UPDATE 1-PayPoint to sell parking and online payment processing companies

(Adds CEO and analyst comments, details, share movement)

By Noor Zainab Hussain

May 28 (Reuters) - Bill payments firm PayPoint Plc said it would sell its parking and online payment processing companies to focus on its retail services businesses in the UK, Ireland and Romania.

Shares in the company rose as much as 5.1 percent on the London Stock Exchange, making the stock the biggest gainer on the FTSE 250 Midcap Index.

Chief Executive Dominic Taylor said PayByPhone, which lets users pay for parking and tolls, was one of the companies to be sold.

Taylor did not provide financial details of the sale process, but said PayPoint had received interest from “all parts of the industry.”

The two companies accounted for 12 percent of PayPoint’s net revenue last year, Taylor said, adding the online payment company was profitable, while PayByPhone was not.

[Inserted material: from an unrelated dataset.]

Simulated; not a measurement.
{"formula": "Sr2CoPN", "space_group": "P2_1/m", "property": "band gap", "method": {"name": "HSE06, without phonons or spin–orbit coupling", "program": "dft", "known_error": "In our tests on 44 magnetic insulators of 3d metals, HSE06 missed the measured gap, mostly an edge of absorption, by 0.7 eV on average, and was usually too wide."}, "notes": ["Whether the gap is direct is judged in the zone of the magnetic cell, which is twice as large as the crystal's primitive cell and folds its bands.", "HSE06 can open a false gap in a magnetic chalcogenide, pnictide or intermetallic compound of V, Cr, Fe, Co or Ni that is really a metal, or make a real gap far too wide: in one of our tests three times the measured one.", "The remaining notes are on the crystal's structure and ground state.", "r²SCAN's large moments can open a gap in a chalcogenide or pnictide of Fe, Co or Ni that is really a metal, as FeSe is, though a real gap may also be over twice as wide.", "r²SCAN can choose the wrong magnetic order, or give one to a crystal that really has none.", "r²SCAN puts the magnetic metals Cr, Fe and Co too low in energy beside many of their compounds, so this crystal's energy above the hull may be too high."], "values": {"band_gap_eV": 1.99, "gap_type": "indirect", "least_direct_gap_eV": 2.07}, "structure": {"cell": {"a": 6.479, "b": 3.912, "c": 8.83, "beta": 109.77}, "sites": [["Sr", "2e", 0.1998, 0.25, 0.3836], ["Sr", "2e", 0.2238, 0.25, 0.9713], ["Co", "2e", 0.5208, 0.25, 0.7506], ["P", "2e", 0.6724, 0.25, 0.2977], ["N", "2e", 0.8099, 0.25, 0.8259]], "relaxed_in": "r²SCAN", "starting_structure": "a calculated one from the Alexandria database"}, "ground_state": {"method": "r²SCAN", "program": "dft", "energy_above_hull_meV_per_atom": 60, "band_gap_eV": 0.76, "magnetic_order": "antiferromagnetic"}, "run_times": {"this_property": ["HSE06 single point with band energies (20 atoms, 24 k-points, bands at 10 k-points, spin-polarised): 2.1 min on 16 vCPUs (Intel Xeon)."]}}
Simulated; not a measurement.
{"formula": "Ba2Au6ZnGa", "space_group": "R-3m", "property": "electric field gradients and quadrupole couplings", "method": {"name": "r²SCAN", "program": "our DFT code", "known_error": "In our tests on 74 crystals, 83 quadrupole couplings of various elements lay typically 10% from the measured ones, and within 25% four times in five, though small ones can be far off."}, "notes": ["The gradients are for atoms at rest. Vzz is the tensor's principal value of largest size. A coupling is the size of eQVzz/h, for the isotope's tabulated quadrupole moment Q (Stone, IAEA, INDC(NDS)-0833, 2021). The gradients are calculated with harder PAW data than usual, which can change the gradients at elements other than Au by about a tenth.", "Spin–orbit coupling is left out, which can move the gradients at and beside Au. In our tests it moved some heavy elements' by next to nothing, and Bi's in Bi₂Se₃ by over half."], "caution": "Some of these results are doubtful; see the notes after them.", "structure": {"cell": {"a": 6.894, "c": 17.757}, "sites": [["Ba", "6c", 0, 0, 0.2826], ["Au", "18h", 0.1391, 0.8609, 0.1105], ["Zn", "3a", 0, 0, 0], ["Ga", "3b", 0, 0, 0.5]], "relaxed_in": "r²SCAN", "starting_structure": "a calculated one from the Alexandria database"}, "values": {"sites": {"Ba": {"Vzz_1e21_V_per_m2": -3.18, "asymmetry": 0.0, "isotope": "137Ba", "quadrupole_coupling_size_MHz": 18.1, "highest_NQR_line_MHz": 9.07}, "Zn": {"Vzz_1e21_V_per_m2": -6.15, "asymmetry": 0.0, "isotope": "67Zn", "quadrupole_coupling_size_MHz": 18.1, "highest_NQR_line_MHz": 5.44}, "Ga": {"Vzz_1e21_V_per_m2": 5.84, "asymmetry": 0.0, "isotope": "69Ga", "quadrupole_coupling_size_MHz": 24.1, "highest_NQR_line_MHz": 12.1}}}, "ground_state": {"method": "r²SCAN", "program": "our DFT code", "energy_above_hull_meV_per_atom": 51, "magnetic_order": "none"}, "repeats": [{"of": "a calculation of field gradients", "report": ["Electric field gradients at Au, by VASP in r²SCAN, for the crystal at rest. Vzz is the tensor's principal value of largest size, in 10²¹ V/m², and η its asymmetry. C_Q is the size of eQVzz/h, for ¹⁹⁷Au, which has spin 3/2 and Q = +547 mb. Every atom is held where it was in our DFT code's calculation of the field gradients.", "Au: Vzz = −27.4 towards a neighbouring Ga and η = 0.30, so ¹⁹⁷Au has C_Q = 362 MHz and its NQR line at 184 MHz.", "Vzz at other sites: Ba −3.11, Zn −5.86, Ga +5.57.", "Spin–orbit coupling is left out, which can move the gradients at and beside Au.", "In our tests in r²SCAN, gradients of over 10²¹ V/m² differed between the two codes by 2.5% in the median, and by 14% or more at one site in ten. At Au, our DFT code's come from harder PAW data than its usual ones.", "The number of sites follows from the structure, which the repeat holds, so it isn't checked."]}], "notes_on_the_results": {"notes": ["By Löwdin's projections, Au's d orbitals hold 9.73 electrons, and dxy + dx²−y² − (dxz + dyz)/2 − dz² is +0.07, with z along the axis of Vzz. These counts move charge from anions to cations, so they compare only between sites with like neighbours, and to about 0.03 electron. A positive imbalance makes Vzz more positive, but uneven p orbitals, which aren't counted, often outweigh it.", "At Ba, Zn and Ga, a coarser mesh of k-points may change the gradient by up to a quarter, or by 0.04 × 10²¹ V/m² where it is small."]}, "run_times": {"this_property": ["Our DFT code, r²SCAN single point with electric field gradients, 2 runs (10 atoms, 800 eV cutoff): 33 s (9×9×9 k-mesh) and 66 s (12×12×12 k-mesh) on 16 vCPUs (AMD EPYC).", "Our DFT code, r²SCAN single point (10 atoms, 7×7×7 k-mesh): 30 s on 4 vCPUs (AMD EPYC).", "Together these used 28 vCPU-minutes."]}}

PayPoint, which provides payments and value added services to utility, transport and retail companies, reported a 8.3 percent rise in net revenue to 123.1 million pounds ($189 million) for the year ended March 31, 2015.

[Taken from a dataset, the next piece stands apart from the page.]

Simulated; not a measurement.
{"formula": "Rb4SrBr6", "space_group": "R-3c", "property": "electric field gradients and quadrupole couplings", "method": {"name": "r²SCAN+rVV10", "program": "dft", "known_error": "In our tests on 74 crystals, 83 quadrupole couplings of various elements lay typically 10% from the measured ones, and within 25% four times in five, though small ones can be far off."}, "notes": ["The gradients are for atoms at rest. Vzz is the tensor's principal value of largest size. A coupling is the size of eQVzz/h, for the isotope's tabulated quadrupole moment Q (Stone, IAEA, INDC(NDS)-0833, 2021). A site's number counts its element's sites in the structure's order.", "The remaining notes are on the crystal's structure and ground state.", "The gap of a halide in r²SCAN+rVV10 is typically 25 to 35% too narrow, by our tests."], "caution": "Some of these results are doubtful; see the notes after them.", "structure": {"cell": {"a": 13.23, "c": 16.452}, "sites": [["Rb", "6a", 0, 0, 0.25], ["Rb", "18e", 0.378, 0, 0.25], ["Sr", "6b", 0, 0, 0], ["Br", "36f", 0.032, 0.1986, 0.3936]], "relaxed_in": "r²SCAN+rVV10", "starting_structure": "a calculated one from the Alexandria database"}, "values": {"sites": {"Rb1": {"Vzz_1e21_V_per_m2": -2.82, "asymmetry": 0.0, "isotope": "87Rb", "quadrupole_coupling_size_MHz": 9.11, "highest_NQR_line_MHz": 4.55}, "Rb2": {"Vzz_1e21_V_per_m2": -0.88, "asymmetry": 0.51, "isotope": "87Rb", "quadrupole_coupling_size_MHz": 2.83, "highest_NQR_line_MHz": 1.48}, "Sr": {"Vzz_1e21_V_per_m2": -0.148, "asymmetry": 0.0, "isotope": "87Sr", "quadrupole_coupling_size_MHz": 1.09, "highest_NQR_line_MHz": 0.182}, "Br": {"Vzz_1e21_V_per_m2": 2.34, "asymmetry": 0.99, "isotope": "79Br", "quadrupole_coupling_size_MHz": 17.5, "highest_NQR_line_MHz": 10.1}}}, "ground_state": {"method": "r²SCAN+rVV10", "program": "dft", "energy_above_hull_meV_per_atom": 10, "magnetic_order": "none"}, "notes_on_the_results": {"notes": ["By Löwdin's projections, Br's p orbital along the axis of Vzz holds 1.87 electrons, and the two across it 1.90 each on average. These counts move charge from anions to cations, so they compare only between sites with like neighbours, and to about 0.03 electron. In our tests an imbalance of under 0.2 electron followed the gradient poorly.", "Where the asymmetry is near 1, Vzz's sign and axis say little."]}, "run_times": {"this_property": ["r²SCAN+rVV10 single point with electric field gradients (22 atoms, 54 k-points): 13 s on 16 vCPUs (Intel Xeon).", "r²SCAN+rVV10 single point (22 atoms, 54 k-points): 10 s on 16 vCPUs (AMD EPYC).", "Together these used 6.1 vCPU-minutes."]}}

“Selling the market leading but loss making mobile and online business is a logical step that allows upgrades to earnings per share (EPS), a potential material return to shareholders and increased focus on the core business,” Jefferies analysts wrote in a note.

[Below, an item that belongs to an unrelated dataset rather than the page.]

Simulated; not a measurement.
{"formula": "Sc6Ni2As", "space_group": "Immm", "property": "plasma frequency and Fermi velocity", "method": {"name": "r²SCAN", "program": "The DFT code and BoltzTraP2 26.3.1", "known_error": "In our tests on 28 metals, its plasma frequencies missed the measured ones by 13% in the median and were mostly too high, most of all in the magnets Fe and FeSn, at 1.7 and 2.6 times the measured."}, "notes": ["BoltzTraP2 interpolated the bands from 729 irreducible k-points. The sums over the Fermi surface are at 300 K, without spin–orbit coupling. The plasma frequency is Drude's, unscreened. All electrons are taken to have one mean free path λ, which isn't calculated. Correlations that make electrons heavier are left out.", "These are the figures of the magnetic order that is given, and can change much with that order."], "caution": "The crystal's structure or ground state is in some doubt; see the notes after the results.", "structure": {"cell": {"a": 8.582, "b": 8.842, "c": 9.305}, "sites": [["Sc", "8l", 0, 0.2986, 0.2258], ["Sc", "8m", 0.1968, 0, 0.1713], ["Sc", "8n", 0.2931, 0.3196, 0], ["Ni", "4g", 0, 0.1478, 0], ["Ni", "4i", 0, 0, 0.3684], ["As", "2b", 0, 0.5, 0.5], ["As", "2d", 0.5, 0, 0.5]], "relaxed_in": "r²SCAN", "starting_structure": "a calculated one from the Alexandria database"}, "values": {"plasma_frequency_eV": 1.41, "rms_fermi_velocity_1e5_m_per_s": 1.34, "resistivity_times_mean_free_path_1e-16_ohm_m2": 37.6, "lowest_plasma_frequency_eV": 1.3, "highest_plasma_frequency_eV": 1.55, "resistivity_times_mean_free_path_along_best_axis_1e-16_ohm_m2": 31.7, "resistivity_times_mean_free_path_along_worst_axis_1e-16_ohm_m2": 42.9, "spin_polarisation_of_current_percent": 14}, "ground_state": {"method": "r²SCAN", "program": "dft", "energy_above_hull_meV_per_atom": 87, "magnetic_order": "ferromagnetic", "kind_of_order_is_decided_in_this_method": false}, "notes_on_the_results": {"notes": ["The plasma frequency is 1.55 eV along b, 1.37 along c and 1.30 along a, with a root mean square of 1.41.", "The resistivity times λ is 31.7 × 10⁻¹⁶ Ω m² along b, 40.2 along c and 42.9 along a, with a harmonic mean of 37.6.", "The mean plasma frequency is 1.06 eV for the majority spin and 0.93 eV for the minority spin, which add in squares. In these sums the two spins have 0.45 and 0.38 states per eV and atom, with root-mean-square velocities of 1.38 and 1.29 × 10⁵ m/s. With one relaxation time, the current's spin polarisation is 14%, in favour of the majority spin.", "The remaining notes are on the crystal's structure and ground state.", "The magnetic order is undecided, since the lowest states are too close to rank with confidence. DFT often gives a metal weak moments that the real one lacks, so this one's may not be real."]}, "run_times": {"this_property": ["r²SCAN single point with band energies, 8 runs (18 atoms, 256 k-points, spin-polarised): from 77 s (bands at 125 k-points) to 3.1 min (bands at 320 k-points) on 16 vCPUs (Intel Xeon), summing to 18 min.", "BoltzTraP2, band interpolation and Boltzmann transport, 4 runs (18 atoms, 22 bands): from 5 s (46 irreducible k-points) to 8 s (729 irreducible k-points) on 4 vCPUs (Intel Xeon), summing to 25 s.", "Together these used 4.8 vCPU-hours."]}}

Taylor said there had been “an arms race” to invest in the financial technology space over the last two years, leading to increased competition and less differentiation.

“It is harder to make a return, payback is delayed ... therefore we believe our businesses in parking and online payment are better placed in the hand of another investor of that type that is able to take them forward,” Taylor said.

The business is heavy on investment and PayPoint’s board believes there are better owners elsewhere, the Jefferies analysts pointed out, raising their full-year 2017 EPS estimate by 4 percent.

PayPoint’s strategy after the sale will be to provide a multi-channel payment solution in the UK, Ireland and Romania, where the company has retail businesses, Taylor said.

“In time we will be investing in new countries to grow the retail estate,” he added.

Retailers such as Tesco Express, Spar and Asda use PayPoint’s technology.

The company said its full-year pretax profit rose to 49.6 million pounds, while revenue increased 3 percent to 218.5 million pounds.

PayPoint’s shares were up 3.9 percent at 911.5 pence at 0842 GMT.